_Work instruction_: Find the line holding "Calculated properties" in the entries below. Give it again exactly, along with every line after it up to and including the line holding "Task: estimate the DFT (PBEsol) result for wurtzite".

_Source data_:
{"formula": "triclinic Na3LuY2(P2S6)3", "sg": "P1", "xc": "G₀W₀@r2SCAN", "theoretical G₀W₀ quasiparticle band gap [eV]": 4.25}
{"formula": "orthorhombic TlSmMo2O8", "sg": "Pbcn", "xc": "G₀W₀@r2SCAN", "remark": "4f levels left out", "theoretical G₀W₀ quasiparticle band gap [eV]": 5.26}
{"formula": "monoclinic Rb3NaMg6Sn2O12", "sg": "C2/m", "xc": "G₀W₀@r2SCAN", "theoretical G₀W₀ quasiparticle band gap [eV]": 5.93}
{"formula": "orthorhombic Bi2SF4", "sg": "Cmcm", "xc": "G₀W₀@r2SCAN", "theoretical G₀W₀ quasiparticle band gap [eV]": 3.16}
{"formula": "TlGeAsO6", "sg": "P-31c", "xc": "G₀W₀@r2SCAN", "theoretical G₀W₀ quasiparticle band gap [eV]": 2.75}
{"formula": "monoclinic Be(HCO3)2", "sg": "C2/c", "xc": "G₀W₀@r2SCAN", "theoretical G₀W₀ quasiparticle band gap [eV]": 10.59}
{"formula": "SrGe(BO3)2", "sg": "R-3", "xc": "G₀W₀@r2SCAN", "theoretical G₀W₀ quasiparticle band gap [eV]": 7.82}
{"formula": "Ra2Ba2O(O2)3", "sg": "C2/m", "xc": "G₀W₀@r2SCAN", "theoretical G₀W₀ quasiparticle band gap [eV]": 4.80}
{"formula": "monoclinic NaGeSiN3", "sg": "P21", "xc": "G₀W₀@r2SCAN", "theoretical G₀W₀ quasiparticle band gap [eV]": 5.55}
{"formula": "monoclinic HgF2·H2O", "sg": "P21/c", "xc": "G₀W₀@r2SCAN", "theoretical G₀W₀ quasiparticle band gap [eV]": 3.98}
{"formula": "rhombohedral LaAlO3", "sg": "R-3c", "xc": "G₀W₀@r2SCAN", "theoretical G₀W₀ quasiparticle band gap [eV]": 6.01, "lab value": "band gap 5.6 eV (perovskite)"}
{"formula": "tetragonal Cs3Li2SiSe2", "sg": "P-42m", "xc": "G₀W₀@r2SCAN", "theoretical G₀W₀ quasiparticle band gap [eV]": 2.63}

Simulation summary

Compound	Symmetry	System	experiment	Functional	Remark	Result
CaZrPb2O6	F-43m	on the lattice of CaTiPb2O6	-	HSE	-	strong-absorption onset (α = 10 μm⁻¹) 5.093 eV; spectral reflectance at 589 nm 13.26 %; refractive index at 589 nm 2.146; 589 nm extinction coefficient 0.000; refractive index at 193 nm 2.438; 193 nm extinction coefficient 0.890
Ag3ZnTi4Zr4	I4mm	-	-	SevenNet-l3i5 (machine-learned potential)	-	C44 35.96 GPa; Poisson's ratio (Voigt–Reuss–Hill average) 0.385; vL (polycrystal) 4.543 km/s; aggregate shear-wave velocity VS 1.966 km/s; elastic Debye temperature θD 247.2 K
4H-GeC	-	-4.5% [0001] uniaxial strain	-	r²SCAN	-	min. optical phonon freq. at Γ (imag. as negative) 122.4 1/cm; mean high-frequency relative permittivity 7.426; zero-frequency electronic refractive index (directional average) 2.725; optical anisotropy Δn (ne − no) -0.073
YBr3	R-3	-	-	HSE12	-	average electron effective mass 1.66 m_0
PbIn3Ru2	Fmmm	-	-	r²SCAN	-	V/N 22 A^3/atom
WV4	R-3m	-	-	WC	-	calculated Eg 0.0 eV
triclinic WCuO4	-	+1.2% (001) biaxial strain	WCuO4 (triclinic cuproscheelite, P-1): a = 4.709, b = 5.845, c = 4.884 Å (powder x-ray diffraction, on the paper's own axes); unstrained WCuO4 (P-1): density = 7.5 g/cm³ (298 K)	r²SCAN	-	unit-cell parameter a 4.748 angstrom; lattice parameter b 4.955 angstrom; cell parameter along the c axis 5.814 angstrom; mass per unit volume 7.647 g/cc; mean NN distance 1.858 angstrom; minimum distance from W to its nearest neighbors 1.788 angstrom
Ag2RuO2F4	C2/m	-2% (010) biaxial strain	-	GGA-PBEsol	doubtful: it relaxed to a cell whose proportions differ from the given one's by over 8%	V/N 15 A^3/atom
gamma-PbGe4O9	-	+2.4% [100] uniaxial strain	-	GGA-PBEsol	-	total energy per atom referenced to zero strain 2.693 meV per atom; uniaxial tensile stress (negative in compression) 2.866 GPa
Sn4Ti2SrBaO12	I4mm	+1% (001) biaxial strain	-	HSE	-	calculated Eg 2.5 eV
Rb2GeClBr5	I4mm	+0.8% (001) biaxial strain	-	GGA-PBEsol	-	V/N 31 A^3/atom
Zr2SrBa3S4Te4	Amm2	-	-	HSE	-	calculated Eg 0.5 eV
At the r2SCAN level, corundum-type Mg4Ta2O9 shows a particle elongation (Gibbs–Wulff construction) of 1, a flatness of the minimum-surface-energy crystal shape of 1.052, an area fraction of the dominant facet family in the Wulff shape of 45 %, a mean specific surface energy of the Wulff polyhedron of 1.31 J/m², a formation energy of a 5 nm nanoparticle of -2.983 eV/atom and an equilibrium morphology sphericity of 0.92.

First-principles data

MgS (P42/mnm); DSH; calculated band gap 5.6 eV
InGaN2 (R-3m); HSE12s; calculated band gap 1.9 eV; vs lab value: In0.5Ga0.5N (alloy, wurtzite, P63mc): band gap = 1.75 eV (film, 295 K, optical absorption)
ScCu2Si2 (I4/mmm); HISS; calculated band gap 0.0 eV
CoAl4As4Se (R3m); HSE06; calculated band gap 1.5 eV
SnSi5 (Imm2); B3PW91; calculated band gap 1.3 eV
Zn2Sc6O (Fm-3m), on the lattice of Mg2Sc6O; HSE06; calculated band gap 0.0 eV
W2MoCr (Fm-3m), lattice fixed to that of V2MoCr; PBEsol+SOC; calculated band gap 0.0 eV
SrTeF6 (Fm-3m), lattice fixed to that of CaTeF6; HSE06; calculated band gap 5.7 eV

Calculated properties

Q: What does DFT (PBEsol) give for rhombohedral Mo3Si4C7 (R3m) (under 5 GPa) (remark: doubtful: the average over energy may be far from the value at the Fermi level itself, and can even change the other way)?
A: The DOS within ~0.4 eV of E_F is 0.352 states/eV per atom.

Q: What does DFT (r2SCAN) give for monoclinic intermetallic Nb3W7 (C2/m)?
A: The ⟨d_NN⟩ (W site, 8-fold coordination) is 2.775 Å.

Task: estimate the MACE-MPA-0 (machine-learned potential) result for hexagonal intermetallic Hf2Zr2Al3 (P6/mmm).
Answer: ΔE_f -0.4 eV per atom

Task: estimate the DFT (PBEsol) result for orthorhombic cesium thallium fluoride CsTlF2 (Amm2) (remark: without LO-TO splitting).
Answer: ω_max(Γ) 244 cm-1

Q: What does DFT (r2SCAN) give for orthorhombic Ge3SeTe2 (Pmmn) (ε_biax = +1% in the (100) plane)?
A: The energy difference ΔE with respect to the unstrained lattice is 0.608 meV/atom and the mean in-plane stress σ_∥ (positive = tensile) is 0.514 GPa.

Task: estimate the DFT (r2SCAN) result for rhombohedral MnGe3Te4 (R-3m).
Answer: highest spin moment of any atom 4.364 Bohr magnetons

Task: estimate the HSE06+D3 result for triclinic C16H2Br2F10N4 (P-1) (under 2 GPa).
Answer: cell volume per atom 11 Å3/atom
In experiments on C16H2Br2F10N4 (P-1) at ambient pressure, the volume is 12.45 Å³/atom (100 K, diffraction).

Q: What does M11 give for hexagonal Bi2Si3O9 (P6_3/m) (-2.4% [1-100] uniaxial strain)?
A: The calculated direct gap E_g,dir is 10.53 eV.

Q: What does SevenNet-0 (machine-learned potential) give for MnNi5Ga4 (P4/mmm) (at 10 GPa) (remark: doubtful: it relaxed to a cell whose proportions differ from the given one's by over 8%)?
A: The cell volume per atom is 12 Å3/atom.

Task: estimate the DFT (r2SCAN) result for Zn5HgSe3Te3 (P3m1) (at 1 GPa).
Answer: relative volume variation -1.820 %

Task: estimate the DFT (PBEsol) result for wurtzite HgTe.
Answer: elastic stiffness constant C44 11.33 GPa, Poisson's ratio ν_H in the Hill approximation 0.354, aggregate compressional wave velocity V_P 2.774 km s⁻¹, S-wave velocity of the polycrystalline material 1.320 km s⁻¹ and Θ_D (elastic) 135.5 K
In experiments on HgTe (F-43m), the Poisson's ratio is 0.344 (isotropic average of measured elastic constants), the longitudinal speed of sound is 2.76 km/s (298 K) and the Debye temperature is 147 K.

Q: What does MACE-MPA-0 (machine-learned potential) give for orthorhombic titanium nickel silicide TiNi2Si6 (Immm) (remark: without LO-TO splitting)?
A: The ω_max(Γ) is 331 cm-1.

_Exercise answer_:
Calculated properties

Q: What does DFT (PBEsol) give for rhombohedral Mo3Si4C7 (R3m) (under 5 GPa) (remark: doubtful: the average over energy may be far from the value at the Fermi level itself, and can even change the other way)?
A: The DOS within ~0.4 eV of E_F is 0.352 states/eV per atom.

Q: What does DFT (r2SCAN) give for monoclinic intermetallic Nb3W7 (C2/m)?
A: The ⟨d_NN⟩ (W site, 8-fold coordination) is 2.775 Å.

Task: estimate the MACE-MPA-0 (machine-learned potential) result for hexagonal intermetallic Hf2Zr2Al3 (P6/mmm).
Answer: ΔE_f -0.4 eV per atom

Task: estimate the DFT (PBEsol) result for orthorhombic cesium thallium fluoride CsTlF2 (Amm2) (remark: without LO-TO splitting).
Answer: ω_max(Γ) 244 cm-1

Q: What does DFT (r2SCAN) give for orthorhombic Ge3SeTe2 (Pmmn) (ε_biax = +1% in the (100) plane)?
A: The energy difference ΔE with respect to the unstrained lattice is 0.608 meV/atom and the mean in-plane stress σ_∥ (positive = tensile) is 0.514 GPa.

Task: estimate the DFT (r2SCAN) result for rhombohedral MnGe3Te4 (R-3m).
Answer: highest spin moment of any atom 4.364 Bohr magnetons

Task: estimate the HSE06+D3 result for triclinic C16H2Br2F10N4 (P-1) (under 2 GPa).
Answer: cell volume per atom 11 Å3/atom
In experiments on C16H2Br2F10N4 (P-1) at ambient pressure, the volume is 12.45 Å³/atom (100 K, diffraction).

Q: What does M11 give for hexagonal Bi2Si3O9 (P6_3/m) (-2.4% [1-100] uniaxial strain)?
A: The calculated direct gap E_g,dir is 10.53 eV.

Q: What does SevenNet-0 (machine-learned potential) give for MnNi5Ga4 (P4/mmm) (at 10 GPa) (remark: doubtful: it relaxed to a cell whose proportions differ from the given one's by over 8%)?
A: The cell volume per atom is 12 Å3/atom.

Task: estimate the DFT (r2SCAN) result for Zn5HgSe3Te3 (P3m1) (at 1 GPa).
Answer: relative volume variation -1.820 %

Task: estimate the DFT (PBEsol) result for wurtzite HgTe.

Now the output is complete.